The next game on the docket is “The Endless Hallway,” which is kinda the hardest one in my opinion. One of the kids is on a treadmill and their only task is to run. As they are running they relay the images they see to the teammate located at the front of the house. Outside, their goal is to finish fill-in-the-blank statements.

For the episodes I’ve seen, there hasn’t been a full 30 point game, and I’m not holding my fucking breath.

Now going back on the bandwagon of shitty CG, “The Swamp from Hell” is a 2 part event like “Fireball Alley”. In the front yard, there’s a trampoline with some skulls hanging off of what I assume is a tree. They get the shortest person on the team to jump for the skulls as the other one is hanging in a cage over a lava pit. When 15 seconds is up, they have to run inside and have one minute to transfer a bag of skulls over a narrow bridge for each group of skulls they knocked down in the yard.  The game is boring. There’s no other way to describe it. I honestly don’t see why it was in 2 parts. They could have had a stack of skulls, maybe at most 8 of them, at the front of the bridge and let them choose how many they got. I’ve personally never seen anyone score points this way and they could have done better on a re-design.

The last CG based game was “The Abyss” where one of the contestants would swing in via a rope to a series of rope ladders to hit actuators attached to numerical values to answer questions. The teammate would relay the messages off a screen in the front yard that the other could hear. Not as boring as “The Swamp” was but it left from a fuck ton of ass clenching moment.

The last one was called “Vampire’s Lair” which involved a player going into a room that would light up via a strobe light then go dark with the teammate leading them around via a video feed of a night vision camera. Now I know that there’s immediate concern about strobe warnings, and I’m assuming that the reason I haven’t seen it yet, was due to it being aired once, then canned for obvious reasons.

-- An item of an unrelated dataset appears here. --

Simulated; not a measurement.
{"formula": "SrGa2(SeO3)4", "space_group": "P-1", "property": "band gap", "method": {"name": "HSE06, without phonons or spin–orbit coupling, but for the values that name the coupling", "program": "dft", "known_error": "In our tests on crystals other than halides to which it gave 4 to 6 eV, HSE06 missed 14 measured band gaps by 0.4 eV on average, nearly always too narrow, and 28 edges of absorption by as much, either way."}, "notes": ["HSE06's band edges were sought on its k-mesh, at points where the ground state's bands lie at or near their edges, and where its own levels pointed to a narrower gap. So a place that symmetry doesn't fix is usually taken from those bands, and is only rough.", "Coordinates of k are in the reciprocal axes of the conventional cell."], "values": {"band_gap_eV": 5.69, "gap_type": "indirect", "valence_top_at": "zone-boundary point k = (0.5, 0, 0.5)", "conduction_bottom_at": "near k = (0.25, −0.18, 0.09)", "least_direct_gap_eV": 5.73, "least_direct_gap_at": "near k = (0.25, −0.18, 0.09)", "band_gap_with_spin_orbit_eV": 5.69}, "structure": {"cell": {"a": 5.148, "b": 6.886, "c": 14.879, "alpha": 85.79, "beta": 89.32, "gamma": 84.36}, "sites": [["Sr", "2i", 0.0725, 0.0067, 0.2507], ["Ga", "1a", 0, 0, 0], ["Ga", "1b", 0, 0, 0.5], ["Ga", "2i", 0.466, 0.4982, 0.249], ["Se", "2i", 0.0325, 0.5559, 0.6218], ["Se", "2i", 0.0372, 0.4445, 0.8797], ["Se", "2i", 0.4617, 0.1975, 0.5856], ["Se", "2i", 0.4849, 0.1961, 0.0834], ["O", "2i", 0.0015, 0.282, 0.9688], ["O", "2i", 0.0705, 0.7148, 0.5316], ["O", "2i", 0.121, 0.6516, 0.2061], ["O", "2i", 0.1927, 0.6519, 0.7073], ["O", "2i", 0.2027, 0.063, 0.6043], ["O", "2i", 0.2166, 0.9286, 0.8933], ["O", "2i", 0.2864, 0.3843, 0.3521], ["O", "2i", 0.2944, -0.0113, 0.4166], ["O", "2i", 0.2994, 1.0039, 0.081], ["O", "2i", 0.3606, 0.3929, 0.8561], ["O", "2i", 0.3972, 0.2542, 0.1907], ["O", "2i", 0.4958, 0.7514, 0.3051]], "relaxed_in": "r²SCAN", "starting_structure": "a calculated one from the Open Quantum Materials Database"}, "ground_state": {"method": "r²SCAN", "program": "dft", "energy_above_hull_meV_per_atom": 0, "band_gap_eV": 4.67, "magnetic_order": "none"}, "notes_on_the_results": {"notes": ["Spin–orbit coupling doesn't change the gap in r²SCAN on this structure, and so is taken not to change HSE06's."]}, "run_times": {"this_property": ["HSE06 single point with band energies (38 atoms, 12 k-points, bands at 8 k-points): 65 s on 16 vCPUs (AMD EPYC).", "r²SCAN+SOC single point with band energies (38 atoms, 24 k-points, with a search for the band edges over many further k-points): 57 s on 16 vCPUs (AMD EPYC).", "Together these used 33 vCPU-minutes.", "Of these, the runs added for a study of the band edges with spin–orbit coupling (methods run: r²SCAN+SOC) used 15 vCPU-minutes.", "A calculation may also rest on runs that weren't added for it."]}}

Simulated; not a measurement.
{"formula": "Ca2CuO3", "space_group": "Immm", "property": "electric field gradients and quadrupole couplings", "method": {"name": "r²SCAN", "program": "dft", "known_error": "In our tests on 74 crystals, none a known magnet or with a U, 83 quadrupole couplings lay typically 10% from the measured ones, but small ones can be far off, and in four salts with nearly degenerate d orbitals Fe's Mössbauer splittings were mostly 1.6 to 3 times too large."}, "notes": ["The gradients are for atoms at rest. Vzz is the tensor's principal value of largest size. A coupling is the size of eQVzz/h, for the isotope's tabulated quadrupole moment Q (Stone, IAEA, INDC(NDS)-0833, 2021). A site's number counts its element's sites in the structure's order.", "The gradients are those of the magnetic state, whose order, uneven filling of the orbitals or slight distortion can give a site a gradient or an asymmetry that the structure's symmetry forbids. Where it makes a site's atoms differ, the largest is given. An NQR line leaves out the hyperfine field of that order, which would split it.", "The remaining notes are on the crystal's structure and ground state.", "r²SCAN can choose the wrong magnetic order, or give one to a crystal that really has none."], "caution": "The crystal's structure or ground state is in some doubt; see the notes after the results.", "values": {"sites": {"Ca": {"Vzz_1e21_V_per_m2": -0.87, "asymmetry": 0.04, "isotope": "43Ca", "quadrupole_coupling_size_MHz": 0.86, "highest_NQR_line_MHz": 0.184}, "Cu": {"Vzz_1e21_V_per_m2": 2.36, "asymmetry": 0.09, "Vzz_axis": "along a", "isotope": "63Cu", "quadrupole_coupling_size_MHz": 12.5, "highest_NQR_line_MHz": 6.28}, "O1": {"Vzz_1e21_V_per_m2": 10.8, "asymmetry": 0.52, "isotope": "17O", "quadrupole_coupling_size_MHz": 6.68, "highest_NQR_line_MHz": 1.91}, "O2": {"Vzz_1e21_V_per_m2": 5.73, "asymmetry": 0.21, "isotope": "17O", "quadrupole_coupling_size_MHz": 3.54, "highest_NQR_line_MHz": 1.05}}}, "structure": {"cell": {"a": 3.248, "b": 3.774, "c": 12.141}, "sites": [["Ca", "4i", 0, 0, 0.3504], ["Cu", "2a", 0, 0, 0], ["O", "2d", 0.5, 0, 0.5], ["O", "4i", 0, 0, 0.1604]], "relaxed_in": "r²SCAN", "starting_structure": "a measured one from the Crystallography Open Database"}, "ground_state": {"method": "r²SCAN", "program": "dft", "energy_above_hull_meV_per_atom": 0, "magnetic_order": "antiferromagnetic"}, "notes_on_the_results": {"notes": ["By Löwdin's projections, Cu's d orbitals hold 9.34 electrons, and dxy + dx²−y² − (dxz + dyz)/2 − dz² is −0.42, with z along the axis of Vzz. These counts move charge from anions to cations, so they compare only between sites with like neighbours, and to about 0.03 electron. A positive imbalance makes Vzz more positive, but uneven p orbitals, which aren't counted, often outweigh it.", "The remaining notes are on the crystal's structure and ground state.", "Without a U, the gap in r²SCAN of a compound with moments on an open d shell can be several times too narrow."]}, "run_times": {"this_property": ["r²SCAN single point with electric field gradients (12 atoms, 288 k-points, spin-polarised): 18 s on 16 vCPUs (AMD EPYC).", "r²SCAN single point (12 atoms, 288 k-points, spin-polarised): 10 s on 16 vCPUs (AMD EPYC).", "Together these used 7.5 vCPU-minutes."]}}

When it was all said and done the kids won a Macintosh Performa 6300 which was sold around $1,500 (which would cost $2,500 in today’s money with inflation) and the runner ups would get Grolier’s “The New Book of Knowledge” which was an encyclopedia with the intended age group being seven through fourteen. “Hey kids, you were shown to be dumb during the show so here’s some learning material!!” The only prices I’ve seen are full sets averaging around $1,000 so with inflation coming into effect it would have been around $600 in 1996.

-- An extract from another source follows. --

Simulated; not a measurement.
{"formula": "Sr2CrNbO6", "space_group": "C2/m", "property": "band gap and magnetic moments under pressure", "method": {"name": "r²SCAN+U (U = 1 eV on Cr), from cells of slightly less and more volume with the shape and atoms relaxed, at 0 K", "program": "dft", "known_error": "In our tests of r²SCAN on nine mostly stiff crystals without moments, the gap's dE/d ln V was on average 1.0 eV from the measured one and its dE/dP 7 meV per GPa, though a soft crystal's error per GPa can be many times that, and those tests say nothing of a magnet's slopes."}, "notes": ["The remaining notes are on the crystal's structure and ground state.", "In our tests on oxides, the gap in r²SCAN with a U missed measured ones by 0.5 eV on average, and was about as often too wide as too narrow.", "r²SCAN+U can choose the wrong magnetic order, or give one to a crystal that really has none."], "caution": "Some of these results are doubtful; see the notes after them.", "structure": {"cell": {"a": 9.654, "b": 5.572, "c": 5.594, "beta": 125.39}, "sites": [["Sr", "4i", 0.2503, 0, 0.7516], ["Cr", "2a", 0, 0, 0], ["Nb", "2d", 0, 0.5, 0.5], ["O", "4i", 0.2501, 0, 0.2887], ["O", "8j", 0.0198, 0.2499, 0.7696]], "relaxed_in": "r²SCAN+U (U = 1 eV on Cr)", "starting_structure": "a calculated one from the Alexandria database"}, "values": {"gap_slope_with_pressure_meV_per_GPa": null, "gap_slope_with_log_volume_eV": null, "least_direct_gap_slope_with_log_volume_eV": null, "log_moment_slope_with_log_volume": null, "hydrostatic_bulk_modulus_GPa": null}, "ground_state": {"method": "r²SCAN+U", "program": "dft", "energy_above_hull_meV_per_atom": 0, "band_gap_eV": 2.22, "magnetic_order": "antiferromagnetic"}, "notes_on_the_results": {"notes": ["Under pressure the cell's shape doesn't follow smoothly, so the numbers that follow may be far off, and don't count as results. With 2% less and more volume (steps of 0.02 in ln V), and the shape and atoms relaxed, in the same magnetic order, the pressure changes by +12.39 and −15.54 GPa, which is a bulk modulus of 698 GPa. Each 1% of volume changes a by 0.06%, b by 0.51% and c by 1.35%, and the angles too. The r²SCAN+U gap changes by −7 meV when squeezed and by +83 meV when stretched. Those make no single slope. The squeezed side alone gives a dE/d ln V of 0.36 eV and the stretched side 4.15, and neither counts as a result. The least direct gap changes by −146 meV when squeezed and by +115 meV when stretched. Those make no single slope. The squeezed side alone gives a dE/d ln V of 7.32 eV and the stretched side 5.75, and neither counts as a result. The integral of the spin density's size, which is 0.31 μB per atom, changes by −0.21% when squeezed and by +0.81% when stretched. Those make no single slope, as where the spin state changes. The squeezed side alone gives a d ln m/d ln V of 0.11 and the stretched side 0.41, and neither counts as a result.", "Its elastic constants didn't settle whether the structure is mechanically stable, and these results are for it with its symmetry kept."]}, "run_times": {"this_property": ["r²SCAN+U relaxation in a fixed cell, 11 runs (20 atoms, 150 k-points, spin-polarised): from 49 s (5 steps) to 3.8 min (12 steps) on 16 vCPUs, summing to 16 min.", "r²SCAN+U single point with band energies, 3 runs (20 atoms, 150 k-points, spin-polarised): from 26 s (bands at 68 k-points) to 36 s (bands at 64 k-points) on 16 vCPUs (AMD EPYC), summing to 92 s.", "Together these used 4.6 vCPU-hours."]}}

I wouldn’t recommend binge watching this even if you have access to the full series. However if you are a fan of how technology has advanced over the years, I would recommend watching for that, and that alone. Fucking christ, this show definitely does not age well, along with most kids shows of the 90’s. Now, to figure out what “gift” I should leave outside of Dr. Camp’s door for making me watch this, yet again.